It’s easy to forget that a fair amount of iteration has come to the Lego video game series over the past decade. All the titles — there are upward of 20 now — are similar in that they’re whimsical, lighthearted takes on popular subject matter. In that sense, they’re all alike.
But, the franchise has grown considerably. For instance, the earliest games had moderately-sized yet functional hubs; now, the overworlds are massive and contain hours’ worth of content on their own. Another good example is that Lego characters talk now, whereas they used to rely on exaggerated nonverbal movements to emote.
Some sort of small improvement has come with almost every new game. In the case of Lego Star Wars: The Force Awakens, it’s actually three small improvements: Blaster battles, multi-builds, and new flight gameplay.
Having watched a full-blown presentation and also after playing a little bit of it myself, I think blaster battles are probably the most exciting addition to Lego Star Wars: The Force Awakens. In a very elementary way, it’s like a hypothetical Lego Gears of War (a game that I would absolutely love to play). There’s a third-person cover shooting system that requires ducking down when the enemy’s shooting and popping up and popping off at an opportune time. It seems serviceable.

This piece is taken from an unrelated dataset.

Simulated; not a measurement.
{"formula": "SrPTe3", "space_group": "P2_1/c", "property": "point defect", "of": {"defect": "C on P's site"}, "method": {"name": "HSE06 supercell at one k-point, with the atoms held where r²SCAN+rVV10 left them after a search in PBEsol, and corrected for its size", "program": "VASP 6.6.1, with our DFT code for the band gap and the permittivities, and pydefect 0.10.1 for the correction"}, "notes": ["Charges from +1 to −1 were calculated, in a supercell of 60 atoms whose images lie 11.2 Å apart. There, at one mean-value k-point, away from Γ, VASP relaxed nine defect structures with PBEsol, and then, with r²SCAN+rVV10, the best at each charge that the defect held. A relaxation stops, often at its first step in the second functional, once it is predicted to gain under 4 meV more in the first or 8 meV in the second, and that gain is counted. One that runs out of steps may have up to 50 meV left. The size correction (after Kumagai and Oba) uses a static permittivity of 11.3 to 13.6 by axis.", "Each charge's spin was chosen at a k-point that splits degenerate levels, and in PBEsol unless another came close there, so a higher one may be the true one. Only the nearest neighbours are listed, so longer bonds may be left out.", "The remaining notes are on the crystal's structure and ground state.", "The gap in r²SCAN+rVV10 is typically 20 to 30% too narrow, by our tests."], "caution": "Some of these results are doubtful; see the notes after them.", "structure": {"cell": {"a": 7.653, "b": 8.181, "c": 12.729, "beta": 124.59}, "sites": [["Sr", "4e", 0.2223, 0.1022, 0.2546], ["P", "4e", 0.1124, 0.6027, 0.0591], ["Te", "4e", 0.1226, 0.1913, 0.9482], ["Te", "4e", 0.2696, 0.715, 0.9503], ["Te", "4e", 0.3774, 0.0102, 0.7705]], "relaxed_in": "r²SCAN+rVV10", "starting_structure": "a calculated one from the Alexandria database"}, "values": {"host_band_gap_eV": 1.85, "stable_charges": [0, -1], "transition_levels": [{"charges": "0/-1", "above_valence_band_eV": 0.45, "below_conduction_band_eV": 1.4}]}, "ground_state": {"method": "r²SCAN+rVV10", "program": "our DFT code", "energy_above_hull_meV_per_atom": 32, "magnetic_order": "none"}, "notes_on_the_results": {"notes": ["VASP then ran HSE06 on three of the defect's structures and on the perfect cell, with the atoms held. Those are the states that were stable in r²SCAN or might become so, and the hybrid hasn't tested any other charge. The valence-band top is the perfect cell's highest level, moved by r²SCAN's step from its k-point to the true top, and the gap of 1.9 eV is HSE06's by our DFT code. These values leave out spin–orbit coupling, which narrows the ground state's gap by 0.06 eV.", "A carrier is widely spread in the hybrid. In so small a cell its exchange with itself and the size correction then make its level too deep, so that isn't settled.", "A charge of +1 isn't counted, since its last carriers are probably the band's own, which only so small a cell holds near the defect.", "As the Fermi level rises through the gap, the defect's charge seems to go from +1 to 0, then −1. (+1/0) isn't settled, and came out 0.02 eV above the valence-band top and 1.83 eV below the conduction-band bottom. (0/−1) lies 0.45 eV above the valence-band top and 1.40 eV below the conduction-band bottom.", "Counting from the valence-band top, the study from r²SCAN+rVV10's energies, in the same gap, has (0/−1) at 0.53 eV.", "At a charge of −1, it has 1 P at 1.84 Å and 3 Te at 2.20 Å, where P had 1 P at 2.26 Å and 3 Te at 2.43 to 2.47 Å. At a charge of 0, with one unpaired electron and 63% of the atoms' spin on two Te, it has 1 P at 1.82 Å and 3 Te at 2.18 to 2.21 Å, where P had 1 P at 2.26 Å and 3 Te at 2.43 to 2.47 Å. At a charge of +1, with two unpaired electrons and 42% of the atoms' spin on three Te, it has 1 P at 1.82 Å and 3 Te at 2.18 Å, where P had 1 P at 2.26 Å and 3 Te at 2.43 to 2.47 Å.", "At a charge of +1 a carrier has a wide orbital, which in so small a cell gains up to 0.07 eV too much by exchange with itself, so it may be bound that much less.", "At a charge of +1 at least one starting structure didn't settle, or rearranged the whole cell, and is left out."], "on_the_method": {"known_error": "Only two deep acceptors' levels were checked, which were 0.06 and 0.13 eV deeper than measured."}}, "run_times": {"this_property": ["Our DFT code, r²SCAN single point (20 atoms, 18 k-points): 14 s on 4 vCPUs (Intel Xeon).", "Our DFT code, r²SCAN single point (20 atoms, 60 k-points): 16 s on 16 vCPUs (AMD EPYC).", "Our DFT code, r²SCAN single point with band energies, 4 runs (20 atoms): from 18 s (36 k-points, bands at 4 k-points) to 29 s (18 k-points, bands at 70 k-points) on 16 vCPUs, summing to 96 s.", "Our DFT code, r²SCAN single point with band energies (20 atoms, 18 k-points, bands at 8 k-points): 21 s on 4 vCPUs (Intel Xeon).", "Our DFT code, HSE06 single point with band energies (20 atoms, 24 k-points, bands at 6 k-points): 9.5 min on 32 vCPUs (Intel Xeon).", "Our DFT code, r²SCAN DFPT Γ-point phonons, permittivity and Born charges with their ground state (20 atoms, 24 k-points, further k-points of its own for the field's response): 1.8 min on 16 vCPUs (AMD EPYC).", "pydefect, finite-size charge corrections, 11 runs: 2 to 3 s each on 4 vCPUs (AMD EPYC), summing to 29 s.", "Its runs, timed or not, include those on the perfect crystal, and the semilocal search for the defect's structures."]}}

If blaster battles are the most exciting, multi-builds are the most substantial. In the past, piles of bricks would be automatically constructed into something useful with the press of a button. In Lego TFA, many of these brick piles can be built a couple of ways. The game gives the player the option of building different, although still preset, objects.
Speaking with lead story designer Graham Goring, he elaborated on how multi-builds will work. Sometimes, one of the objects will amount to nothing more than a decoy — just something that kicks out a few extra studs but doesn’t actually advance the game. In that case, the player needs to just smash it up and build the other thing. However, there are situations where one object needs to be built first to solve half of a puzzle, and then the second object contributes to the other half.
The obvious concern here is that complicating the process might make things too inaccessible for the kids in the audience. Goring says that he doesn’t see it that way. In his opinion, multi-builds aren’t any more difficult than the bulk of the other puzzles the series has implemented over the years. And, if they are too complicated, there’s probably an adult on-hand to help out.
The third improvement, flight gameplay, is the one that I’m the least sold on. There are arena-based battles and space dogfights, but those seem like events that have been in past games. There’s the possibility that they’re markedly better now, but not in any way that I could discern. We’ll have to wait and see about that.
An interesting thing to note about Lego Star Wars: The Force Awakens is that this is maybe the least amount of subject material that Traveller’s Tales has fit into one game. Other Lego titles tackle several pieces of media at once, like all the Lord of the Rings or Indiana Jones movies.
Goring acknowledged this and commented that it allowed the developer to elaborate on all the important scenes from the movie as it pleased. No one confirmed it, but my speculation is that we might get to play as the villains’ side too. It seems a logical step in making one movie have a similar breadth as three.
Lego Star Wars: The Force Awakens launches on June 28. It’s an odd time, some six months after the movie’s release. It’s also the only really feasible time. Releasing alongside the likes of Star Wars Battlefront and Fallout 4 would be a death sentence for a Lego game; everyone seems realistically-minded enough about that. So, mid-summer it is — a fine part of the year to play a Lego game and another opportunity for Disney to constantly keep Star Wars in the public consciousness.